O’Sullivan says that the attitude within the club when Hutchinson was signed by Brighton as a teenager was happiness. “You’d be delighted for the kid. We always encourage kids to play other sports until 17 or 18 and then if you want to be elite you choose. But to see a young person getting an opportunity like that, you wish them luck.”

Coping with Hutchinson will be a central part of Tipperary's plans

He took a hurley with him to England to help him fill the many hours when he wasn’t training. When he returned home on holidays, he fell into the natural habit of hitting a ball around with friends. So he had lost none of the subtlety when it came to his touch.

“That was his strongest part. The family background he had - he constantly as a kid had a hurley in his hand. At a very early age people were talking about Dessie. So when came back, he went back to play football with Waterford but he turned up to every single session with us. He didn’t do the physical stuff with us but he did all the hurling.”

Not long afterwards, O’Sullivan and Hutchinson sat down and the manager enquired about his long term plans and ambitions within the game. He said he’d loved to play with the Waterford hurlers.

“I said: in order to do that you have to maximise the time you spend with a hurley in your hand. Because everything else is going to be fine. And he is still improving. If you put a camera on him: the work he does off the ball is phenomenal.”

As a young professional athlete, Hutchinson had gone through considerable turmoil. His performances for Ballygunner earned him a club All-Star in 2019 and that autumn, he did a series of sponsored interviews in which he spoke with admirable clarity about the reality of making it as a professional. Hutchinson was - is - obviously exceptional at soccer.

He moved to Brighton at 16 and was there when the club gained promotion to the Premier League under Chris Hughton. "An unbelievable manager, I loved working with him," he told Ian O'Riordan. "Obviously Chris was fighting to keep Brighton in the Premier League. And it's a big risk to throw in a young lad. But that's what a young lad needs - they need to be given a chance and a bit of luck to get in."

Frighteningly, of the group of apprentice footballers he joined, not a single player remains in the game. The same is true of the year above him. The culling process is brutal. Either a player has outrageous talent or he needs cards to fall in a certain way.

Hutchinson played for the first team in the League Cup: close enough to feel it. But a lack of opportunity, an unwillingness by the club to send him on loan and an injury when he really needed to shine convinced him to return home after his release in 2018.

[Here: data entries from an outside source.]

DFT results

RPBE at r2SCAN's lattice run on diamond cubic silicon, aluminum substitutional complexed with a boron substitutional, charge -1, C3v symmetry, local vibrational mode: the only one, 2-fold degenerate finished: vibrational wavenumber in the harmonic approximation using a cell with 64 sites and a single k point = 640 cm^-1
rev-vdW-DF2 run on SiO2(101) (α-cristobalite, 4.9 single silanols/nm²), band of the skeletal bend at C bonded to Mo and O (mixed with the skeletal bend at Mo bonded to five C and O; antisymmetric Mo-C stretch of C bonded to Mo and O; the 4th highest in wavenumber of 4 such; 5 modes per cell) at the reacting site after the step Mo(CO)6 → Mo(CO)5* + CO, cell covering 1.6 square nanometres (remark: such values missed their lab check in r2SCAN+rVV10; the product may have lower forms; less sure, as it couples to atoms that were held) finished: ω_harm (intensity-weighted mean) = 367 cm^-1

1. Si3S4 [P6222]: r²SCAN+rVV10 volumetric mass density 1.37 g/cm³, formation energy ΔEcp relative to the most competing phases 131 meV per atom, cohesive energy (E_coh) 4.34 eV/atom
2. cobalt monoboride (CoB) [I41/amd]: DFT-r2SCAN volumetric mass density 7.55 g/cm³, cohesive energy (E_coh) 5.71 eV/atom, DOS at EF 0.379 per eV per atom [experiment: CoB (Pnma): density = 7.25 g/cm³ (291 K)]
3. TaPt2B [P21/m]: DFT-r2SCAN volumetric mass density 18.08 g/cm³, formation energy ΔEcp relative to the most competing phases 76 meV per atom, cohesive energy (E_coh) 7.02 eV/atom, DOS at EF 0.42 per eV per atom
4. Zr2MoN3 [Cmcm]: DFT-r2SCAN volumetric mass density 7.84 g/cm³, cohesive energy (E_coh) 6.61 eV/atom, DOS at EF 0.112 per eV per atom
5. CsNa2YBi2 [Pbcm]: DFT-r2SCAN volumetric mass density 4.88 g/cm³, formation energy ΔEcp relative to the most competing phases 25 meV per atom, cohesive energy (E_coh) 2.64 eV/atom
6. Al2HfTe5 [C2/m]: r²SCAN+rVV10 volumetric mass density 5.61 g/cm³, formation energy ΔEcp relative to the most competing phases 23 meV per atom, cohesive energy (E_coh) 4.01 eV/atom, DOS at EF 0.10 per eV per atom
7. U2Nb [P63/mmc], no spin: DFT-r2SCAN volumetric mass density 16.22 g/cm³, cohesive energy (E_coh) 5.83 eV/atom, DOS at EF 1.235 per eV per atom
8. YInW2N6 [Pbca]: DFT-r2SCAN volumetric mass density 7.56 g/cm³, formation energy ΔEcp relative to the most competing phases 45 meV per atom, cohesive energy (E_coh) 5.85 eV/atom
9. NbMoMn3P5 [P-6m2]: r²SCAN+rVV10 volumetric mass density 5.99 g/cm³, formation energy ΔEcp relative to the most competing phases 19 meV per atom, cohesive energy (E_coh) 4.80 eV/atom, DOS at EF 0.44 per eV per atom
10. TiCrB2 [Pmc21]: DFT-r2SCAN volumetric mass density 5.44 g/cm³, formation energy ΔEcp relative to the most competing phases 124 meV per atom, cohesive energy (E_coh) 5.85 eV/atom, DOS at EF 0.20 per eV per atom
11. FeSiO4 [Cmcm]: r²SCAN+U volumetric mass density 3.91 g/cm³, formation energy ΔEcp relative to the most competing phases 249 meV per atom, DOS at EF 0.09 per eV per atom
12. SrCrSnAs2 [C2/m]: DFT-r2SCAN volumetric mass density 5.25 g/cm³, formation energy ΔEcp relative to the most competing phases 109 meV per atom, cohesive energy (E_coh) 3.44 eV/atom, DOS at EF 0.38 per eV per atom
13. ZrNbMoS5 [P1]: r²SCAN+rVV10 volumetric mass density 4.88 g/cm³, formation energy ΔEcp relative to the most competing phases 35 meV per atom, cohesive energy (E_coh) 5.63 eV/atom, DOS at EF 0.06 per eV per atom
14. Bi2IrO5 [C2/c]: DFT-r2SCAN volumetric mass density 10.61 g/cm³, formation energy ΔEcp relative to the most competing phases 42 meV per atom, cohesive energy (E_coh) 4.36 eV/atom
15. MoCuSi2 [C2/m]: DFT-r2SCAN volumetric mass density 6.95 g/cm³, formation energy ΔEcp relative to the most competing phases 21 meV per atom, cohesive energy (E_coh) 5.05 eV/atom, DOS at EF 0.14 per eV per atom
16. TaGa2Ge2 [Pmma]: DFT-r2SCAN volumetric mass density 8.70 g/cm³, formation energy ΔEcp relative to the most competing phases 74 meV per atom, cohesive energy (E_coh) 4.36 eV/atom, DOS at EF 0.20 per eV per atom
Simulation summary

Compound & Space group & Case & Method & Remark & Bulk modulus B0 [GPa] \\
\hline
IrCoCu₂Al₆ & P3̄m1 & P3̄m1 ordering, 33% unlike pairs & MACE-MPA-0 (machine-learned potential) & - & 135 \\
RbMgCuTe₂ & I4̄m2 & - & PET-MAD-S 1.6 (machine-learned potential) & - & 25 \\
Cu2Sb2O2SSe & P4mm & - & MACE-MPA-0+D3(BJ) (machine-learned potential) & - & 94 \\
Ni₈Al & I4/mmm & - & PET-OMat-S (machine-learned potential) & - & 196 \\
InAl₅SbAs₅ & Pmm2 & - & r2SCAN & - & 69 \\
Ti₅Ir₆Al & Immm & - & r2SCAN & - & 246 \\
In2SnSe & Amm2 & - & MACE-MPA-0 (machine-learned potential) & - & 29 \\
Re₃Ir & Pm3̄m & - & r2SCAN & - & 401 \\
YGaO₃ & R3c & - & MACE-MPA-0 (machine-learned potential) & - & 122 \\
Bi₄P₃Se & Pm & - & HSE06 & doubtful: it relaxed to a cell whose proportions differ from the given one's by over 8% & 44 \\
Hf₂Sn₃S₄Se₆ & P3m1 & - & PET-OMat-S+D3(BJ) (machine-learned potential) & - & 36 \\
Mg₃SnSeTe₃ & R3m & - & MACE-MPA-0 (machine-learned potential) & - & 42 \\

DFT results

MgCd5Se2Te4 [P3m1], neutral Cd vacancy (site 5 of 5), 36-atom cell, from the pure elements
functional: PET-OMat-S (machine-learned potential)
E_f: 2.86 eV

Cs2ZnF5 (cesium zinc fluoride) [P4/mmm, No. 123], neutral missing Cs atom (v_Cs), pure-element reservoirs, 32-atom supercell
functional: r²SCAN+SOC
E_f: 6.97 eV

Sr-Ca-Au compound SrCa2Au [P4mm, No. 99], neutral Sr antisite on the Ca site (Sr_Ca) (next to 4 Au, 8 Ca and 1 Sr), pure-element reservoirs, 32-atom supercell
functional: HSE06
remark: doubtful: it includes the strain energy of another functional's geometry
E_f: 0.22 eV

Se2TeZn3 [C222, No. 21], neutral H at an interstitial site (H_i), pure-element reservoirs, 24-atom supercell
functional: optB88-vdW
remark: doubtful: it includes the strain energy of another functional's geometry
E_f: 1.64 eV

Computed values

formula	symmetry	functional	calculated band gap [eV]
CsCuTe$_3$	C2/c	hybrid DFT (HSE06)	0.88
BiGeTe3	R-3	hybrid DFT (HSE06)	0.57
Nb4CoGe	P4/mcc	DFT (r2SCAN)	0.00
BaCaTe4	P4/nbm	hybrid DFT (HSE06)	0.85
Ga$_2$V$_3$O$_8$	P6$_3$mc	hybrid DFT (HSE06)	1.78
Ca7PbZn24O32	P1	B3LYP	2.20
Zr$_8$ON$_2$	C2/m	hybrid DFT (HSE06)	0.00
RbSnTe$_3$	P$\bar{1}$	hybrid DFT (HSE06)	1.38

First-principles data

P2Se (space group C2/m)
functional: DFT (LDA)
remark: doubtful: it relaxed to a cell whose proportions differ from the given one's by over 8%
DOS within ~0.4 eV of E_F: 0.187 states/eV per atom

Al3N2P (space group P3m1)
functional: DFT-PBEsol
lowest zone-center optical phonon frequency (negative if imaginary): 114.7 cm^-1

Simulation summary

Q: What does PBE0-D3(BJ) give for the gas-phase reaction SnCl3(NHEt) → SnHCl3 + HN=CHMe?
A: The magnitude of the imaginary frequency at the transition state is 835 cm⁻¹, the d(C-H) of the breaking bond in the transition state is 1.764 Å, the d(Sn-N) of the breaking bond in the transition state is 2.138 Å and the length of the incipient Sn-H bond at the first-order saddle point is 1.890 Å.

Task: estimate the PBE0-D3(BJ) result for the gas-phase reaction ZnEt2 + H2O → ZnEt(OH) + C2H6.
Answer: magnitude of the imaginary frequency at the transition state 1351 cm⁻¹, d(O-H) of the breaking bond in the transition state 1.225 Å, d(Zn-C) of the breaking bond in the transition state 2.193 Å, length of the incipient C-H bond at the first-order saddle point 1.436 Å and length of the incipient Zn-O bond at the first-order saddle point 2.018 Å

Task: estimate the PBE0-D3(BJ) result for the gas-phase reaction TiI4 + HF → TiFI3 + HI.
Answer: magnitude of the imaginary frequency at the transition state 680 cm⁻¹, d(F-H) of the breaking bond in the transition state 1.221 Å, d(Ti-I) of the breaking bond in the transition state 3.049 Å, length of the incipient I-H bond at the first-order saddle point 1.818 Å and length of the incipient Ti-F bond at the first-order saddle point 1.934 Å

Task: estimate the PBE0-D3(BJ) result for the gas-phase reaction BMe3 + HF → BMe2F + CH4.
Answer: magnitude of the imaginary frequency at the transition state 1075 cm⁻¹, d(F-H) of the breaking bond in the transition state 1.145 Å, d(B-C) of the breaking bond in the transition state 1.745 Å, length of the incipient C-H bond at the first-order saddle point 1.392 Å and length of the incipient B-F bond at the first-order saddle point 1.697 Å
According to r2SCAN, AuO$_{2}$ (Pnnm) has a theoretical density of 9.01 g/cm^3 and a cohesive energy of 2.84 eV atom⁻¹.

Simulation summary

* trigonal AgCuAu3Sn3 [P3m1, no. 156], -1.5% biaxial strain parallel to (10-10): r2SCAN meta-GGA DOS within ~0.2 eV of EF 0.376 states/eV per atom, avg. in-plane stress (+ = tension) -1.180 GPa
* monoclinic La2Mo4O15 [P2_1/c, no. 14]: HSE06 hybrid DFT calculated minimum vertical band gap 4.712 eV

Computed values

Compound; Space group; System; Functional; Refractive index n at 589 nm with SOC (below the direct band gap); Optical birefringence at λ = 589 nm (spin-orbit interaction included, provided ħω is below the direct bandgap)
monoclinic CsRbO; C2/m, No. 12; gap: HSE06, wavelength: 589, thickness: 500; r2SCAN with spin-orbit coupling, by independent particles and with the shift to HSE06's gap, at 589 nm; 2.07; 0.101
α-PbF₂; Pnma, No. 62; gap: HSE06, wavelength: 589, thickness: 500; PBE with spin-orbit coupling, by independent particles and with the shift to HSE06's gap, at 589 nm; 1.98; 0.021
tetragonal NaLuO₂; I4₁/amd, No. 141; gap: HSE06, wavelength: 589, thickness: 500; PBE with spin-orbit coupling, by independent particles and with the shift to HSE06's gap, at 589 nm; 1.92; 0.026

Computed values

CaMn(HAsO4)2·2H2O (P-1)
functional: HSE
theoretical minimum direct band gap: 4.15 eV

InLaSr2Se5 (Cmc21, #36)
functional: r2SCAN+rVV10
elastic constant C11: 93.0 GPa
elastic constant C12: 26.0 GPa
elastic constant C13: 33.1 GPa
elastic constant C22: 43.9 GPa
elastic constant C23: 32.6 GPa
elastic constant C33: 63.1 GPa

Sn3SeS2 (C2/c)
functional: r2SCAN+rVV10
absorption cross section per unit volume of a small sphere in water from 400 to 700 nm: 8.2 μm²/μm³
absorption cross section per unit volume of a small sphere in water from 700 to 1350 nm: 2.4 μm²/μm³

Ca5Sb3O (I4/mcm, #140), 121Sb Mössbauer effect
functional: r2SCAN+rVV10
average isomer shift relative to InSb: 1.12 mm/s

ScNiSi3 (Cmmm)
functional: r²SCAN
average atomic basin volume of scandium from Bader analysis: 11.0 Å3
average atomic basin volume of nickel from Bader analysis: 15.2 Å3
average atomic basin volume of silicon from Bader analysis: 16.4 Å3

CoCaGe2O6 (C2/c, #15)
functional: r2SCAN+U
B0: 109 GPa

CeYAsO2 (I4mm)
functional: r²SCAN
hole effective mass mh* in the (001) plane: 0.52 m0
hole effective mass along c: 2.8 m0

Pt2Co (I4/mmm, #139)
functional: r²SCAN
remark: metallic, and in good metals electrons carry most of the heat
carrier thermal conductivity LσT at room temperature calculated with PBEsol: 180 W m-1 K-1
B/G: 2.42
longitudinal acoustic velocity: 4.58 km/s
transverse sound velocity: 2.36 km/s
average sound speed v_avg: 2.64 km/s
Debye temperature: 326 K
amorphous limit of the lattice thermal conductivity: 0.89 W m-1 K-1

K2HBO2 (Cmc21, #36)
functional: r2SCAN shifted to the HSE06 gap
refractive index at 589 nm for light polarized along a: 1.63
refractive index at 589 nm for light polarized along b: 1.58
refractive index along the c axis at 589 nm: 1.57

NaBaAsO4 (P3m1)
functional: r²SCAN
atomic volume: 15 Å3/atom

spinel zinc cobaltite
functional: r2SCAN+U
B0: 229 GPa

ZnCuRhTi (I-4m2, #119)
functional: r²SCAN
reflectance at a wavelength of 450 nm: 53 %
reflectance at a wavelength of 550 nm: 53 %
reflectance at a wavelength of 633 nm: 56 %
reflectance at a wavelength of 650 nm: 56 %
As measured, Si3N4 (P63/m) has a formation enthalpy of -828 kJ/mol, or -1.226 eV/atom (powder, 298.15 K, fluorine combustion calorimetry). Within DFT (PBE), beta-silicon nitride (P63/m, No. 176) is found to have an E_f of -1.11 eV/atom.

Within DFT (PBEsol), Na6O2BrI (P4/mmm) is found to have a hole conductivity effective mass (directional harmonic mean) of 1.274 m_0.

VFe8Zn3O16 (P-4m2, No. 115) was studied in PBE+U, where its net magnetic moment μ equals 1.32 μB/atom.

Within DFT (PBE), VNbMo2O10 (P4mm, No. 99) is found to have an E_f of -2.20 eV/atom.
Computed values

PtPdNi2Ge4 (space group Pm, no. 6), ε_biax = +2.25% in the (001) plane, all other strains zero
functional: MACE-MPA-0 (machine-learned potential)
E_strained − E_unstrained: 13.07 meV/atom
average in-plane normal stress (+ tensile, − compressive): 5.740 GPa

CdMg4S4Te (space group R3m, no. 160), +2% (0001) biaxial strain
functional: PET-OMAD-S+D3(BJ) (machine-learned potential)
E_strained − E_unstrained: 4.917 meV/atom
average in-plane normal stress (+ tensile, − compressive): 1.626 GPa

“When he came back it was to play with Waterford United and I’d say there were offers on the table to play with other English clubs. But he wanted to come home, like,” explains O’Sullivan. “Dessie has a strong group of friends here. Even when he was back in the summer, he was always up in the field. He may have played an Under-21 game in the early days of Brighton. So he has a support network around him.”

Hutchinson said that on the football fields of England, he never felt particularly fast. On the hurling fields, he looks like a bolt of lightning.

“He was always fast underage. He was always quick,” O’ Sullivan says.

“But his feet were what stood out; just how quick he was. I’d say they improved that at Brighton. And he was so committed with it too. He did everything right there and understood that the standards were high here in the club and he would have driven that on even more.”

That elusiveness and empathetic movement have been transferred to the Waterford senior team with precious little settling in time. His 2-2 in last year’s quarter final against Clare highlighted his scoring potency. Galway were alerted as to his potential to damage when he took them for 1-3 in the league game in June.

In their championship encounter last Saturday, he was more target man and foil and constant worry, dragging the maroon defenders out of position and creating the gaps for his team-mates. Coping with Hutchinson will be a central part of Tipperary’s plans today.

There is a growing sense that the fullest part of Dessie Hutchinson’s life in sport has yet to come.